We began work on our PCB. We tested our breadboard circuit and it worked perfectly. In order to clean up the circuit and make it easier to store in the chassis, we decided to move on to a PCB. This required a lot of time: we started off by trying to print the PCB on the OEDK PCB mill. However, the milling would have taken three hours so we decided to try using etching chemicals. This should have taken a small amount of time but we could not get the board design to imprint on the copper board.

Tuesday:

We created a new cap for the device. This cap built on the latch mechanism of the previous design but added a locking mechanism so that it would be impossible for the tube to get tied up on something and pop out. This was a suggestion of our client Dr. Abadi. We were initially reluctant to adopt this design because we knew that 3D printers could not produce threading with which to lock two parts together. However, we realized that by adding a gap between the top and bottom of the latch mechanism, we could insert the tube top and secure it into place.

 

Since the PCB took a lot of time to develop, we decided to build a perf-board on the side. This was just in case the PCB could not be built in time for the final prototype. A perf-board would still involve using some wires, but it would be cleaner than the breadboard design. However, in the end, we managed to etch the PCB and verify that it worked.

Wednesday:

A lot of our materials arrived! We received our float sensor (this was to replace the exposed wires in the reservoir) and our pressure sensor. The float sensor worked like expected, however, we could not attach the pressure sensor to our tubing. We decided to order a new sensor that had threading that would allow us to connect it to our tubing. This new sensor also worked in a range of pressures that was closer to the ones we were operating in (0-1atm). Since this pressure sensor outputs a small signal (70mV to 130mV) so we also looked for a differential amplifier with which to read the signal accurately. This required an extensive amount of research and took up a significant portion of the day.

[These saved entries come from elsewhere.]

Se -13.229 -5.399 12.533
Se -4.436 -5.4 12.486
Se -6.796 -1.519 12.53
Se -12.362 0.431 12.498
Se -9.115 2.395 12.517
Se -2.651 6.249 12.497
S -10 -3.501 12.588
S -1.181 -3.525 12.57
Se -3.534 0.404 12.556
S -5.844 4.255 12.599
Se -13.677 -8.375 14.72
Se -7.242 -4.438 14.71
Se -3.976 -2.564 14.733
Se -12.777 -2.506 14.734
Se -9.574 -0.572 14.736
Se -10.423 -6.41 14.762
Se -6.344 1.395 14.761
Se -3.098 3.317 14.76
Ge -13.528 -4.925 15.024
Ge -10.273 -3.021 14.958
Ge -7.096 -1.045 15.032
Ge -12.653 0.919 15.006
Ge -3.855 0.898 15.048
Ge -9.424 2.867 15.015
Ge -6.168 4.78 14.972
Ge -2.966 6.752 14.991
Ge -11.243 -4.974 17.651
Ge -8.071 -3.009 17.721
Ge -4.833 -1.108 17.678
Ge -14.592 -6.77 17.751
Se -14.415 -3.401 17.961
Se -11.21 -1.42 17.992
Se -7.994 0.521 17.981
Se -4.721 2.408 17.965
Ge -14.131 -4.006 20.446
Ge -4.34 1.882 20.45
Ge -10.918 -1.983 20.468
Ge -7.651 -0.017 20.463

V in place of one Ge atom (Ge47S6Se42V, charge -3, atomic moments summing to 2.2 μB), relaxed in HSE06:
96
Lattice="-0.8652 -5.871 10.9001 -1.4199 9.7023 10.9133 -12.9296 -7.7622 0.0018" pbc="T T T"
Ge -10.846 -5.858 1.329
Ge -7.534 -3.959 1.272
Ge -4.311 -2.003 1.285
Ge -1.056 0.036 1.334
Se -10.476 -6.357 3.837
Se -7.22 -4.428 3.792
Se -4.008 -2.509 3.766
Se -0.781 -0.547 3.821
Ge -0.589 2.794 4.048
Ge -10.255 -2.977 4.118
Ge -3.925 0.878 4.107
Ge -7.035 -1.025 4.157
Ge -12.259 -10.634 6.79
Ge -9.109 -8.638 6.822
Ge -5.855 -6.753 6.766
Ge -11.372 -4.835 6.757
Ge -2.572 -4.846 6.776
Ge -8.195 -2.825 6.769
Ge -1.687 1.03 6.829
Se -8.893 -5.312 7.043
Se -5.726 -3.143 6.995
Se -2.587 -1.29 7.022
V -5.126 -0.577 6.997
Se -12.112 -7.266 7.073
Se -11.229 -1.449 7.102
Se -7.833 0.414 7.142
Se -1.511 4.413 7.093
Se -4.791 2.303 7.153
S -9.357 -8.171 9.212
Se -2.924 -4.288 9.248
S -14.03 -0.417 9.209
Se -12.607 -10.153 9.279
Se -6.128 -6.232 9.259
Se -11.662 -4.344 9.289
Se -10.743 1.453 9.254
Se -1.975 1.479 9.347
Se -7.557 3.449 9.289
Se -4.314 5.346 9.27
Se -8.431 -2.415 9.356
S -5.263 -0.384 9.406
Ge -8.653 -5.836 9.547
Ge -5.447 -3.752 9.454
Ge -2.184 -1.848 9.469
Ge -11.735 -7.739 9.567
Ge -10.914 -1.896 9.631
Ge -1.226 3.913 9.594
Ge -4.507 1.878 9.738
Ge -7.624 -0.001 9.761
Ge -13.947 -7.854 12.242
Ge -10.683 -5.826 12.233
Ge -7.633 -3.947 12.162
Ge -4.312 -2.054 12.232
Ge -13.057 -2.033 12.245
Ge -9.825 -0.065 12.211
Ge -6.601 1.926 12.263
Ge -3.479 3.793 12.266
Se -10.896 -9.31 12.487
Se -7.665 -7.376 12.532
Se -13.217 -5.409 12.525
Se -4.443 -5.421 12.514
Se -6.799 -1.525 12.525
Se -12.342 0.411 12.506
Se -3.531 0.388 12.547
Se -9.111 2.388 12.532
Se -2.637 6.229 12.49
S -10.003 -3.514 12.573
S -1.173 -3.537 12.575
S -5.843 4.232 12.611
Se -13.647 -8.387 14.734
Se -7.252 -4.409 14.698
Se -3.977 -2.572 14.733
Se -12.749 -2.53 14.75
Se -9.554 -0.595 14.736
Se -10.389 -6.403 14.764
Se -6.336 1.38 14.753
Se -3.086 3.297 14.758
Ge -13.498 -4.949 15.015
Ge -10.227 -3.054 14.97
Ge -12.626 0.908 15.018
Ge -3.856 0.873 15.042
Ge -6.151 4.749 14.993
Ge -2.947 6.72 14.978
Ge -7.087 -1.092 15.061
Ge -9.382 2.856 15.052
Ge -11.242 -4.956 17.621
Ge -14.585 -6.758 17.741
Ge -8.119 -2.977 17.669
Ge -4.869 -1.083 17.684
Se -14.42 -3.395 17.967
Se -11.209 -1.413 18.015
Se -8.021 0.533 17.97
Se -4.748 2.422 17.962
Ge -14.122 -3.987 20.449
Ge -4.348 1.9 20.444
Ge -10.924 -1.957 20.51
Ge -7.688 0.007 20.469

Mn in place of one Ge atom (Ge47MnS6Se42, charge +3, atomic moments summing to 3.8 μB), loosely relaxed in r2SCAN+rVV10:
96
Lattice="-0.8652 -5.871 10.9001 -1.4199 9.7023 10.9133 -12.9296 -7.7622 0.0018" pbc="T T T"
Ge -10.864 -5.877 1.29
Ge -7.556 -3.958 1.257
Ge -4.299 -2.007 1.253
Ge -1.038 0.025 1.279
Se -10.484 -6.394 3.793
Se -7.232 -4.463 3.761
Se -4.02 -2.507 3.763
Se -0.793 -0.542 3.793
Ge -3.84 0.852 4.028
Ge -0.595 2.777 4.028
Ge -10.32 -3.01 4.104
Ge -7.071 -1.09 4.063
Ge -12.28 -10.639 6.785
Ge -5.81 -6.755 6.774
Ge -11.388 -4.796 6.811
Ge -2.571 -4.817 6.75
Ge -8.2 -2.822 6.839
Ge -1.695 1.085 6.825
Ge -9.08 -8.653 6.854
Se -5.727 -3.168 6.988
Se -2.566 -1.256 6.995
Se -12.134 -7.207 7.056
Se -8.911 -5.267 7.054
Se -11.24 -1.391 7.114
Mn -5.106 -0.624 7.12
Se -7.835 0.463 7.139
Se -1.513 4.444 7.114
Se -4.762 2.331 7.155
S -9.376 -8.157 9.214
Se -6.121 -6.233 9.245
Se -2.908 -4.272 9.221
S -14.043 -0.382 9.231
Se -12.604 -10.128 9.264
Se -11.676 -4.322 9.313
Se -10.764 1.488 9.275
Se -1.975 1.502 9.346
Se -7.546 3.443 9.297
Se -4.299 5.368 9.27
Se -8.448 -2.392 9.358
Ge -11.753 -7.727 9.549
Ge -5.415 -3.776 9.457
Ge -2.176 -1.832 9.463
S -5.267 -0.34 9.495
Ge -8.636 -5.858 9.552
Ge -10.93 -1.895 9.634
Ge -1.235 3.929 9.634
Ge -7.634 0.032 9.722
Ge -4.487 1.928 9.732
Ge -13.967 -7.871 12.223
Ge -10.704 -5.845 12.244
Ge -7.599 -3.973 12.226
Ge -13.09 -2.037 12.229
Ge -4.292 -2.04 12.2
Ge -9.84 -0.089 12.237
Ge -6.587 1.944 12.278
Ge -3.466 3.798 12.265
Se -4.42 -5.433 12.445
Se -10.903 -9.342 12.491
Se -7.661 -7.407 12.453
Se -13.218 -5.44 12.53
Se -6.782 -1.563 12.543
Se -12.333 0.385 12.521
Se -9.103 2.344 12.527
Se -2.648 6.211 12.525
S -1.167 -3.552 12.555
S -9.969 -3.547 12.601
Se -3.528 0.376 12.556
S -5.835 4.233 12.607
Se -13.67 -8.415 14.724
Se -10.428 -6.455 14.742
Se -7.204 -4.518 14.72
Se -12.749 -2.561 14.724
Se -3.946 -2.604 14.713
Se -9.554 -0.612 14.742
Se -6.317 1.352 14.77
Se -3.081 3.28 14.762
Ge -13.515 -4.971 15.02
Ge -10.259 -3.058 14.963
Ge -7.071 -1.081 15.029
Ge -12.659 0.892 15.022
Ge -9.417 2.836 15.013
Ge -6.165 4.765 14.967
Ge -2.966 6.744 15.027
Ge -3.831 0.858 15.051
Ge -11.273 -4.9 17.683
Ge -8.072 -2.963 17.706
Ge -4.851 -1.05 17.672
Ge -14.605 -6.734 17.768
Se -14.431 -3.373 17.968
Se -11.213 -1.393 17.993
Se -8.012 0.54 18.009
Se -4.733 2.452 17.977
Ge -14.153 -3.958 20.468
Ge -10.914 -1.948 20.486
Ge -7.646 -0.007 20.496
Ge -4.36 1.921 20.474

Mn in place of one Ge atom (Ge47MnS6Se42, charge +1, atomic moments summing to 3.8 μB), loosely relaxed in r2SCAN+rVV10:
96
Lattice="-0.8652 -5.871 10.9001 -1.4199 9.7023 10.9133 -12.9296 -7.7622 0.0018" pbc="T T T"
Ge -10.87 -5.863 1.32
Ge -7.552 -3.957 1.289
Ge -4.286 -2 1.276
Ge -1.037 0.041 1.305
Se -10.492 -6.37 3.819
Se -7.234 -4.431 3.793
Se -4.016 -2.497 3.771
Se -0.787 -0.54 3.806
Ge -7.065 -1.06 4.049
Ge -10.315 -2.981 4.083
Ge -3.849 0.869 4.058
Ge -0.59 2.805 4.05
Ge -12.301 -10.643 6.798
Ge -5.81 -6.757 6.787
Ge -11.381 -4.83 6.781
Ge -2.577 -4.83 6.776
Ge -8.188 -2.853 6.808
Ge -1.691 1.063 6.817
Ge -9.087 -8.658 6.856
Se -5.712 -3.196 7.003
Se -2.564 -1.279 7.012
Se -12.128 -7.252 7.068
Se -8.889 -5.307 7.054
Se -11.238 -1.422 7.087
Se -7.82 0.425 7.134
Se -4.754 2.312 7.148
Se -1.515 4.426 7.091
Mn -5.075 -0.694 7.196
S -9.37 -8.181 9.219
S -14.03 -0.41 9.218
Se -10.756 1.467 9.244
Se -12.618 -10.147 9.275
Se -6.106 -6.242 9.26
Se -11.672 -4.331 9.301
Se -2.905 -4.287 9.256
Se -8.448 -2.408 9.338
Se -1.977 1.5 9.341
Se -7.56 3.441 9.296
Se -4.306 5.344 9.271
Ge -8.63 -5.873 9.546
Ge -5.411 -3.78 9.474
Ge -2.184 -1.846 9.489
S -5.266 -0.355 9.513
Ge -11.756 -7.747 9.558
Ge -10.938 -1.907 9.6
Ge -1.233 3.934 9.597
Ge -7.648 0.005 9.712
Ge -4.481 1.928 9.717
Ge -13.964 -7.853 12.231
Ge -10.704 -5.825 12.241
Ge -7.602 -3.95 12.218
Ge -13.082 -2.027 12.228
Ge -4.276 -2.042 12.24
Ge -9.839 -0.068 12.233
Ge -6.591 1.957 12.278
Ge -3.473 3.805 12.262
Se -10.91 -9.319 12.477
Se -7.661 -7.394 12.455
Se -13.219 -5.415 12.527
Se -4.419 -5.424 12.472
Se -6.774 -1.542 12.536
Se -12.338 0.407 12.502
Se -9.108 2.368 12.523
Se -2.652 6.225 12.494
S -9.976 -3.521 12.584
S -1.178 -3.534 12.567
Se -3.534 0.386 12.553
S -5.846 4.249 12.598
Se -13.671 -8.376 14.721
Se -10.421 -6.419 14.741
Se -7.212 -4.486 14.708
Se -3.962 -2.575 14.739
Se -12.762 -2.527 14.724
Se -9.56 -0.587 14.73
Se -6.325 1.372 14.767
Se -3.092 3.311 14.762
Ge -13.523 -4.943 15.013
Ge -10.263 -3.037 14.954
Ge -7.075 -1.062 15.025
Ge -12.65 0.901 15.008
Ge -3.833 0.884 15.047
Ge -9.418 2.853 15.02
Ge -6.16 4.773 14.968
Ge -2.952 6.737 14.99
Ge -11.254 -4.938 17.653
Ge -8.074 -2.988 17.72
Ge -4.859 -1.064 17.675
Ge -14.606 -6.749 17.753
Se -14.436 -3.39 17.965
Se -11.231 -1.403 17.989
Se -8.009 0.532 18.001
Se -4.726 2.432 17.974
Ge -14.148 -3.984 20.455
Ge -10.931 -1.963 20.474
Ge -7.661 -0.007 20.484
Ge -4.352 1.898 20.464

Mn in place of one Ge atom (Ge47MnS6Se42, charge -1, atomic moments summing to 4.1 μB), loosely relaxed in r2SCAN+rVV10:
96
Lattice="-0.8652 -5.871 10.9001 -1.4199 9.7023 10.9133 -12.9296 -7.7622 0.0018" pbc="T T T"
Ge -10.869 -5.848 1.311
Ge -7.55 -3.935 1.275
Ge -4.289 -1.977 1.28
Ge -1.039 0.052 1.3
Se -10.493 -6.354 3.821
Se -7.236 -4.419 3.793
Se -4.023 -2.475 3.777
Se -0.782 -0.518 3.809
Ge -0.6 2.822 4.04
Ge -10.308 -2.975 4.084
Ge -7.071 -1.036 4.07
Ge -3.858 0.904 4.071
Ge -12.285 -10.653 6.796
Ge -9.078 -8.678 6.834
Ge -5.818 -6.78 6.785
Ge -11.382 -4.842 6.778
Ge -2.572 -4.84 6.768
Ge -8.197 -2.868 6.797
Ge -1.688 1.054 6.809
Se -8.89 -5.331 7.034
Se -5.726 -3.261 6.988
Se -2.516 -1.308 6.991
Se -12.124 -7.267 7.053
Se -11.236 -1.441 7.089
Se -7.831 0.402 7.143
Se -4.75 2.322 7.139
Se -1.512 4.411 7.079
Mn -5.041 -0.79 7.184
S -9.369 -8.194 9.217
S -14.03 -0.414 9.229
Se -12.605 -10.16 9.284
Se -6.112 -6.27 9.269
Se -11.672 -4.356 9.306
Se -2.905 -4.303 9.257
Se -8.443 -2.436 9.35
Se -10.753 1.452 9.262
Se -1.973 1.477 9.343
Se -7.547 3.424 9.315
Se -4.304 5.34 9.297
Ge -8.639 -5.882 9.538
Ge -5.419 -3.802 9.479
Ge -2.179 -1.854 9.478
S -5.273 -0.359 9.501
Ge -11.751 -7.752 9.556
Ge -10.933 -1.929 9.608
Ge -1.239 3.914 9.59
Ge -7.658 -0.011 9.724
Ge -4.486 1.922 9.719
Ge -13.963 -7.84 12.227
Ge -10.705 -5.815 12.241
Ge -7.611 -3.935 12.218
Ge -13.08 -2.023 12.233
Ge -4.299 -2.004 12.216
Ge -9.832 -0.069 12.237
Ge -6.578 1.96 12.28
Ge -3.469 3.819 12.258
Se -10.912 -9.298 12.461
Se -7.666 -7.37 12.458
Se -13.223 -5.4 12.517
Se -4.424 -5.403 12.471
Se -6.8 -1.52 12.536
Se -12.342 0.418 12.488
Se -3.533 0.418 12.549
Se -9.103 2.376 12.509
Se -2.648 6.247 12.494
S -9.989 -3.501 12.58
S -1.179 -3.516 12.553
S -5.842 4.257 12.597
Se -13.669 -8.359 14.728
Se -7.227 -4.452 14.728
Se -12.769 -2.514 14.741
Se -3.972 -2.543 14.727
Se -10.429 -6.406 14.76
Se -9.57 -0.577 14.759
Se -6.331 1.396 14.781
Se -3.091 3.329 14.77
Ge -13.524 -4.936 15.017
Ge -10.266 -3.034 14.961
Ge -7.082 -1.047 15.05
Ge -12.641 0.91 14.999
Ge -9.413 2.858 15.005
Ge -6.161 4.789 14.982
Ge -2.954 6.761 14.996
Ge -3.836 0.902 15.057
Ge -11.25 -4.946 17.657
Ge -8.077 -3.007 17.715
Ge -4.87 -1.065 17.694
Ge -14.601 -6.76 17.754
Se -14.425 -3.405 17.954
Se -11.214 -1.427 17.988
Se -7.999 0.502 17.987
Se -4.724 2.42 17.965
Ge -14.144 -3.984 20.453
Ge -10.921 -1.972 20.477
Ge -7.667 -0.015 20.488
Ge -4.35 1.902 20.463

Mn in place of one Ge atom (Ge47MnS6Se42, charge -3, atomic moments summing to 4.1 μB), loosely relaxed in r2SCAN+rVV10:
96
Lattice="-0.8652 -5.871 10.9001 -1.4199 9.7023 10.9133 -12.9296 -7.7622 0.0018" pbc="T T T"
Ge -7.552 -3.937 1.335
Ge -10.829 -5.764 1.419
Ge -4.39 -1.963 1.404
Ge -1.06 0.089 1.374
Se -7.076 -4.647 3.835
Se -10.461 -6.397 3.867
Se -3.99 -2.573 3.854
Se -0.78 -0.533 3.857
Ge -3.995 1.025 4.129
Ge -0.642 3.004 4.078
Ge -9.999 -2.76 4.482
Ge -7.419 -1.182 4.47
Mn -7.912 -3.257 6.152
Ge -11.367 -4.877 6.712
Ge -2.599 -4.792 6.826
Ge -4.893 -0.952 6.788
Ge -1.668 0.991 6.77
Ge -12.285 -10.646 6.864
Ge -9.107 -8.64 6.869
Ge -5.842 -6.732 6.853
Se -8.929 -5.465 6.991
Se -5.499 -3.393 7.028
Se -8.002 0.573 7.043
Se -12.133 -7.307 7.068
Se -11.288 -1.358 7.093
Se -2.385 -1.422 7.088
Se -4.777 2.488 7.053
Se -1.55 4.461 7.08
Se -8.414 -2.432 8.922
S -14.066 -0.372 9.244
S -5.233 -0.435 9.172
S -9.388 -8.194 9.277
Se -6.161 -6.264 9.346
Se -11.656 -4.347 9.253
Se -10.789 1.49 9.327
Se -1.988 1.477 9.281
Se -7.557 3.458 9.299
Se -4.327 5.401 9.323
Se -12.545 -10.183 9.384
Se -2.858 -4.342 9.356
Ge -8.694 -5.831 9.512
Ge -5.412 -3.807 9.537
Ge -7.635 -0.111 9.521
Ge -4.524 1.867 9.549
Ge -11.75 -7.744 9.593
Ge -10.804 -1.949 9.567
Ge -2.127 -1.914 9.608
Ge -1.22 3.909 9.575
Ge -10.689 -5.83 12.236
Ge -13.072 -2.03 12.235
Ge -4.314 -1.978 12.172
Ge -9.835 -0.105 12.2
Ge -3.424 3.795 12.227
Ge -13.999 -7.856 12.286
Ge -7.569 -3.937 12.281
Ge -6.565 1.898 12.266
Se -6.806 -1.453 12.379
Se -3.607 0.468 12.406
Se -13.22 -5.401 12.46
Se -4.465 -5.392 12.542
S -9.974 -3.508 12.529
Se -12.342 0.41 12.501
Se -9.112 2.336 12.486
S -5.789 4.231 12.542
Se -2.642 6.24 12.486
S -1.168 -3.482 12.619
Se -7.739 -7.436 12.742
Se -10.822 -9.267 12.767
Se -13.843 -8.213 14.742
Se -7.267 -4.238 14.743
Se -12.754 -2.53 14.729
Se -4.015 -2.465 14.694
Se -9.539 -0.623 14.698
Se -6.317 1.374 14.735
Se -3.06 3.289 14.732
Se -10.562 -6.225 14.817
Ge -10.248 -3.055 14.918
Ge -7.04 -1.133 14.929
Ge -3.769 0.822 14.947
Ge -5.995 4.601 14.934
Ge -13.498 -4.975 14.972
Ge -12.638 0.885 15.022
Ge -9.375 2.686 15.003
Ge -2.913 6.712 14.99
Ge -11.375 -4.808 17.708
Ge -8.136 -2.875 17.664
Ge -4.91 -0.944 17.708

We also began the testing stage by summing up the materials cost of our device and comparing it to our design criteria. Our device is under $200 so it passed!

Thursday:

Our PCB was complete, however, we realized that we would need to separate the LCD and LEDs from the rest of the board. This would allow us to insert the LCD/LED on the top of the lunchbox and thus make the design more discrete. We designed and printed this new board but are yet to test it.

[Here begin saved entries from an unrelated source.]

A slab (F2H11N47O12Ti48), relaxed in r2SCAN+rVV10 with the first 48 atoms held:
120
Lattice="10.3475 0 0 -5.1737 8.9612 0 0 0 25" pbc="T T F"
O 1.72 0 6
O 6.9 0 6
O -0.86 1.49 6
O 4.31 1.49 6
O 1.72 2.99 6
O 6.9 2.99 6
O -0.86 4.48 6
O 4.31 4.48 6
O 1.72 5.97 6
O 6.897 5.97 6
O -0.86 7.47 6
O 4.31 7.47 6
Ti 3.45 0 6.95
Ti 8.62 0 6.95
Ti 0.86 1.49 6.95
Ti 6.04 1.49 6.95
Ti -1.72 2.99 6.95
Ti 3.45 2.99 6.95
Ti 0.86 4.48 6.95
Ti 6.04 4.48 6.95
Ti -1.72 5.97 6.95
Ti 3.45 5.97 6.95
Ti -4.31 7.47 6.95
Ti 0.86 7.47 6.95
N 0 0 8.17
N 5.17 0 8.17
N 2.59 1.49 8.17
N 7.76 1.49 8.17
N 0 2.99 8.17
N 5.17 2.99 8.17
N 2.59 4.48 8.17
N 7.757 4.48 8.17
N 0 5.97 8.17
N 5.17 5.97 8.17
N -2.59 7.47 8.17
N 2.59 7.47 8.17
Ti 1.72 0 9.39
Ti 6.9 0 9.39
Ti -0.86 1.49 9.39
Ti 4.31 1.49 9.39
Ti 1.72 2.99 9.39
Ti 6.9 2.99 9.39
Ti -0.86 4.48 9.39
Ti 4.31 4.48 9.39
Ti 1.72 5.97 9.39
Ti 6.897 5.97 9.39
Ti -0.86 7.47 9.39
Ti 4.31 7.47 9.39
N 0.858 1.502 10.611
N 6.039 1.486 10.614
N -1.719 2.997 10.597
N 3.453 2.977 10.597
N 0.864 4.487 10.616
N 6.032 4.472 10.61
N -1.718 5.976 10.615
N 3.442 5.975 10.614
N 0.871 7.468 10.613
N 6.021 7.467 10.598
N -1.719 8.959 10.615
N 3.443 8.959 10.614
Ti -0.002 0.003 11.827
Ti 2.588 1.494 11.83
Ti 7.781 1.53 11.805
Ti -0.018 3.017 11.849
Ti 5.159 2.957 11.847
Ti 2.608 4.442 11.808
Ti -2.586 4.481 11.831
Ti 5.173 5.968 11.826
Ti -2.627 7.47 11.8
Ti 0.034 6.022 11.886
Ti 2.564 7.467 11.899
Ti 0.035 8.915 11.886
N 6.915 0.029 13.037
N 1.741 5.944 13.037
N -3.446 5.985 13.048
N -0.896 7.468 13.033
N -3.446 8.95 13.049
N 4.311 1.476 13.05
N 9.478 1.495 13.051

The cap also required some redesign. We realized that the mold we made on Tuesday was not very successful: the walls were very thin and we were unable to insert the bottom component of the mold into the cap. As a result, we decided to make a new mold: this one allowed us to verify that the mold had been inserted properly into the cap and had wider walls for the cap.

We also carried out testing throughout the day. We gathered user feedback on our alarm system, and measured the sound level of our pump. Our pump came in under 40dB so it passed. We have not finished gathering feedback on the alarm system but we are pretty close.